Nothing may be added, dropped, or altered; restate the listing word for word.

§ **Dataset excerpt**
+ + +
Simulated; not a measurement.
{"formula": "Ca2CoSn2", "space_group": "C2/m", "property": "magnetic ground state among collinear orders", "method": {"name": "r²SCAN", "program": "dft", "known_error": "On metals of V to Ni other than oxides and halides in our tests, it told rightly whether a magnet has a net moment or is an antiferromagnet in 82 of 96, made strong magnets' net moments 14% too large on average, and gave moments to 13 of 22 that have no magnetic order. Its competing phases and elements may have used any of our builds. Put on one zero, their energies agreed within 0.13 meV per atom in nine of ten, but about one magnetic run in fifty ended in another state."}, "notes": ["The moments are spins alone, and a site's is that within a sphere whose radius is about 0.4 of its atom's shortest bond.", "The values with spin–orbit coupling rest on a further run, with no atom moved and the spins started along c. All the others leave it out.", "r²SCAN puts the magnetic metals Cr, Fe and Co too low in energy beside many of their compounds, so one that has been made can seem unstable, most of all where that element is among its competing phases.", "Plain r²SCAN's moments in the antiferromagnetic metals that we tested were about right where the measured ones are large, but 1 to 2 μB too high where those are about 2 μB or less. Plain r²SCAN also gives moments, small or large, to many metals that have no magnetic order."], "caution": "Some of these results are doubtful; see the notes after them.", "values": {"magnetic_order": "antiferromagnetic", "kind_of_order_is_decided_in_this_method": true, "net_moment_μB_per_formula_unit": 0.0, "site_moments_μB": {"Co": [1.8, -1.8]}, "with_spin_orbit": {"sizes_of_spin_moments_μB": {"Co": 1.8}}, "without_it_on_the_same_k_points": {"sizes_of_spin_moments_μB": {"Co": 1.8}}, "list_of_orders": [{"order": "the ground state's order (spins opposed in half of the Co–Co pairs at 3.59 Å, all at 5.58 Å and none at 7.19 Å)", "energy_meV_per_magnetic_atom": -2.4}, {"order": "parallel spins", "energy_meV_per_magnetic_atom": 0}, {"order": "spins opposed in half of the Co–Co pairs at 3.59 Å, none at 5.58 Å and none at 7.19 Å", "energy_meV_per_magnetic_atom": 2.4}, {"order": "spins opposed in all of the Co–Co pairs at 3.59 Å, all at 5.58 Å and none at 7.19 Å", "energy_meV_per_magnetic_atom": 3.5}]}, "structure": {"cell": {"a": 11.312, "b": 4.62, "c": 11.107, "beta": 118.91}, "sites": [["Ca", "4i", -0.0094, 0, 0.1647], ["Ca", "4i", 0.1846, 0, 0.6036], ["Co", "4i", 0.2802, 0, 0.1333], ["Sn", "4i", 0.345, 0, 0.9319], ["Sn", "4i", 0.4885, 0, 0.6279]], "relaxed_in": "r²SCAN", "starting_structure": "a calculated one from the Alexandria database"}, "ground_state": {"method": "r²SCAN", "program": "dft", "energy_above_hull_meV_per_atom": 129}, "notes_on_the_results": {"notes": ["By their coarse meshes of k-points, the list's energies can be several meV off.", "Spins are opposed in half of the Co–Co pairs at 3.55 Å and in all at 4.62 Å. The spins form (110) layers 1.8 to 2.3 Å apart, two up and two down.", "This is the lowest state found from 14 collinear starts. The list's distances and energies, per Co, are from rougher runs with fewer k-points, on the structure relaxed from parallel spins. With the two compared states relaxed and with the full k-points, this state lies 4.5 meV per Co below parallel spins. The list leaves out further states, from +5.6 up.", "By our own fit to the orders' energies, the couplings compete. So a non-collinear order, which this search leaves out, may be lower.", "In its magnetic order, a distortion strains the crystal by up to 0.3% and shifts atoms by up to 0.02 Å, which is averaged out in the structure that is given."]}}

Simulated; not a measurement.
{"formula": "V6Au", "space_group": "R-3", "property": "electric field gradients and quadrupole couplings", "method": {"name": "r²SCAN", "program": "dft", "known_error": "In our tests on 74 crystals, 83 quadrupole couplings of various elements lay typically 10% from the measured ones, and within 25% four times in five, though small ones can be far off."}, "notes": ["The gradients are for atoms at rest. Vzz is the tensor's principal value of largest size. A coupling is the size of eQVzz/h, for the isotope's tabulated quadrupole moment Q (Stone, IAEA, INDC(NDS)-0833, 2021). The gradients are calculated with harder PAW data than usual, which can change the gradients at elements other than Au by about a tenth.", "Spin–orbit coupling is left out, which can move the gradients at and beside Au. In our tests it moved some heavy elements' by next to nothing, and Bi's in Bi₂Se₃ by over half."], "caution": "Some of these results are doubtful; see the notes after them.", "values": {"sites": {"V": {"Vzz_1e21_V_per_m2": 3.64, "asymmetry": 0.26, "isotope": "51V", "quadrupole_coupling_size_MHz": 4.58, "highest_NQR_line_MHz": 0.975}}}, "structure": {"cell": {"a": 11.218, "c": 2.658}, "sites": [["V", "18f", 0.0513, 0.2484, 0.6487], ["Au", "3a", 0, 0, 0]], "relaxed_in": "r²SCAN", "starting_structure": "a guess, made by putting other elements into another crystal's structure, and relaxing or resizing it with learned potentials"}, "ground_state": {"method": "r²SCAN", "program": "dft", "energy_above_hull_meV_per_atom": 17, "magnetic_order": "none"}, "notes_on_the_results": {"notes": ["By Löwdin's projections, Au's d orbitals hold 9.51 electrons, and dxy + dx²−y² − (dxz + dyz)/2 − dz² is −0.03, with z along the axis of Vzz. These counts move charge from anions to cations, so they compare only between sites with like neighbours, and to about 0.03 electron. A positive imbalance makes Vzz more positive, but uneven p orbitals, which aren't counted, often outweigh it.", "At V, a coarser mesh of k-points may change the gradient by up to a quarter, or by 0.04 × 10²¹ V/m² where it is small."]}, "run_times": {"this_property": ["r²SCAN single point with electric field gradients, 2 runs (7 atoms, 800 eV cutoff): 25 s (2,160 k-points) and 76 s (5,103 k-points) on 16 vCPUs (AMD EPYC).", "r²SCAN single point (7 atoms, 1,000 k-points): 22 s on 4 vCPUs (AMD EPYC).", "Together these used 28 vCPU-minutes."]}}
+ + +
§ **Exercise answer**
Simulated; not a measurement.
{"formula": "Ca2CoSn2", "space_group": "C2/m", "property": "magnetic ground state among collinear orders", "method": {"name": "r²SCAN", "program": "dft", "known_error": "On metals of V to Ni other than oxides and halides in our tests, it told rightly whether a magnet has a net moment or is an antiferromagnet in 82 of 96, made strong magnets' net moments 14% too large on average, and gave moments to 13 of 22 that have no magnetic order. Its competing phases and elements may have used any of our builds. Put on one zero, their energies agreed within 0.13 meV per atom in nine of ten, but about one magnetic run in fifty ended in another state."}, "notes": ["The moments are spins alone, and a site's is that within a sphere whose radius is about 0.4 of its atom's shortest bond.", "The values with spin–orbit coupling rest on a further run, with no atom moved and the spins started along c. All the others leave it out.", "r²SCAN puts the magnetic metals Cr, Fe and Co too low in energy beside many of their compounds, so one that has been made can seem unstable, most of all where that element is among its competing phases.", "Plain r²SCAN's moments in the antiferromagnetic metals that we tested were about right where the measured ones are large, but 1 to 2 μB too high where those are about 2 μB or less. Plain r²SCAN also gives moments, small or large, to many metals that have no magnetic order."], "caution": "Some of these results are doubtful; see the notes after them.", "values": {"magnetic_order": "antiferromagnetic", "kind_of_order_is_decided_in_this_method": true, "net_moment_μB_per_formula_unit": 0.0, "site_moments_μB": {"Co": [1.8, -1.8]}, "with_spin_orbit": {"sizes_of_spin_moments_μB": {"Co": 1.8}}, "without_it_on_the_same_k_points": {"sizes_of_spin_moments_μB": {"Co": 1.8}}, "list_of_orders": [{"order": "the ground state's order (spins opposed in half of the Co–Co pairs at 3.59 Å, all at 5.58 Å and none at 7.19 Å)", "energy_meV_per_magnetic_atom": -2.4}, {"order": "parallel spins", "energy_meV_per_magnetic_atom": 0}, {"order": "spins opposed in half of the Co–Co pairs at 3.59 Å, none at 5.58 Å and none at 7.19 Å", "energy_meV_per_magnetic_atom": 2.4}, {"order": "spins opposed in all of the Co–Co pairs at 3.59 Å, all at 5.58 Å and none at 7.19 Å", "energy_meV_per_magnetic_atom": 3.5}]}, "structure": {"cell": {"a": 11.312, "b": 4.62, "c": 11.107, "beta": 118.91}, "sites": [["Ca", "4i", -0.0094, 0, 0.1647], ["Ca", "4i", 0.1846, 0, 0.6036], ["Co", "4i", 0.2802, 0, 0.1333], ["Sn", "4i", 0.345, 0, 0.9319], ["Sn", "4i", 0.4885, 0, 0.6279]], "relaxed_in": "r²SCAN", "starting_structure": "a calculated one from the Alexandria database"}, "ground_state": {"method": "r²SCAN", "program": "dft", "energy_above_hull_meV_per_atom": 129}, "notes_on_the_results": {"notes": ["By their coarse meshes of k-points, the list's energies can be several meV off.", "Spins are opposed in half of the Co–Co pairs at 3.55 Å and in all at 4.62 Å. The spins form (110) layers 1.8 to 2.3 Å apart, two up and two down.", "This is the lowest state found from 14 collinear starts. The list's distances and energies, per Co, are from rougher runs with fewer k-points, on the structure relaxed from parallel spins. With the two compared states relaxed and with the full k-points, this state lies 4.5 meV per Co below parallel spins. The list leaves out further states, from +5.6 up.", "By our own fit to the orders' energies, the couplings compete. So a non-collinear order, which this search leaves out, may be lower.", "In its magnetic order, a distortion strains the crystal by up to 0.3% and shifts atoms by up to 0.02 Å, which is averaged out in the structure that is given."]}}

Simulated; not a measurement.
{"formula": "V6Au", "space_group": "R-3", "property": "electric field gradients and quadrupole couplings", "method": {"name": "r²SCAN", "program": "dft", "known_error": "In our tests on 74 crystals, 83 quadrupole couplings of various elements lay typically 10% from the measured ones, and within 25% four times in five, though small ones can be far off."}, "notes": ["The gradients are for atoms at rest. Vzz is the tensor's principal value of largest size. A coupling is the size of eQVzz/h, for the isotope's tabulated quadrupole moment Q (Stone, IAEA, INDC(NDS)-0833, 2021). The gradients are calculated with harder PAW data than usual, which can change the gradients at elements other than Au by about a tenth.", "Spin–orbit coupling is left out, which can move the gradients at and beside Au. In our tests it moved some heavy elements' by next to nothing, and Bi's in Bi₂Se₃ by over half."], "caution": "Some of these results are doubtful; see the notes after them.", "values": {"sites": {"V": {"Vzz_1e21_V_per_m2": 3.64, "asymmetry": 0.26, "isotope": "51V", "quadrupole_coupling_size_MHz": 4.58, "highest_NQR_line_MHz": 0.975}}}, "structure": {"cell": {"a": 11.218, "c": 2.658}, "sites": [["V", "18f", 0.0513, 0.2484, 0.6487], ["Au", "3a", 0, 0, 0]], "relaxed_in": "r²SCAN", "starting_structure": "a guess, made by putting other elements into another crystal's structure, and relaxing or resizing it with learned potentials"}, "ground_state": {"method": "r²SCAN", "program": "dft", "energy_above_hull_meV_per_atom": 17, "magnetic_order": "none"}, "notes_on_the_results": {"notes": ["By Löwdin's projections, Au's d orbitals hold 9.51 electrons, and dxy + dx²−y² − (dxz + dyz)/2 − dz² is −0.03, with z along the axis of Vzz. These counts move charge from anions to cations, so they compare only between sites with like neighbours, and to about 0.03 electron. A positive imbalance makes Vzz more positive, but uneven p orbitals, which aren't counted, often outweigh it.", "At V, a coarser mesh of k-points may change the gradient by up to a quarter, or by 0.04 × 10²¹ V/m² where it is small."]}, "run_times": {"this_property": ["r²SCAN single point with electric field gradients, 2 runs (7 atoms, 800 eV cutoff): 25 s (2,160 k-points) and 76 s (5,103 k-points) on 16 vCPUs (AMD EPYC).", "r²SCAN single point (7 atoms, 1,000 k-points): 22 s on 4 vCPUs (AMD EPYC).", "Together these used 28 vCPU-minutes."]}}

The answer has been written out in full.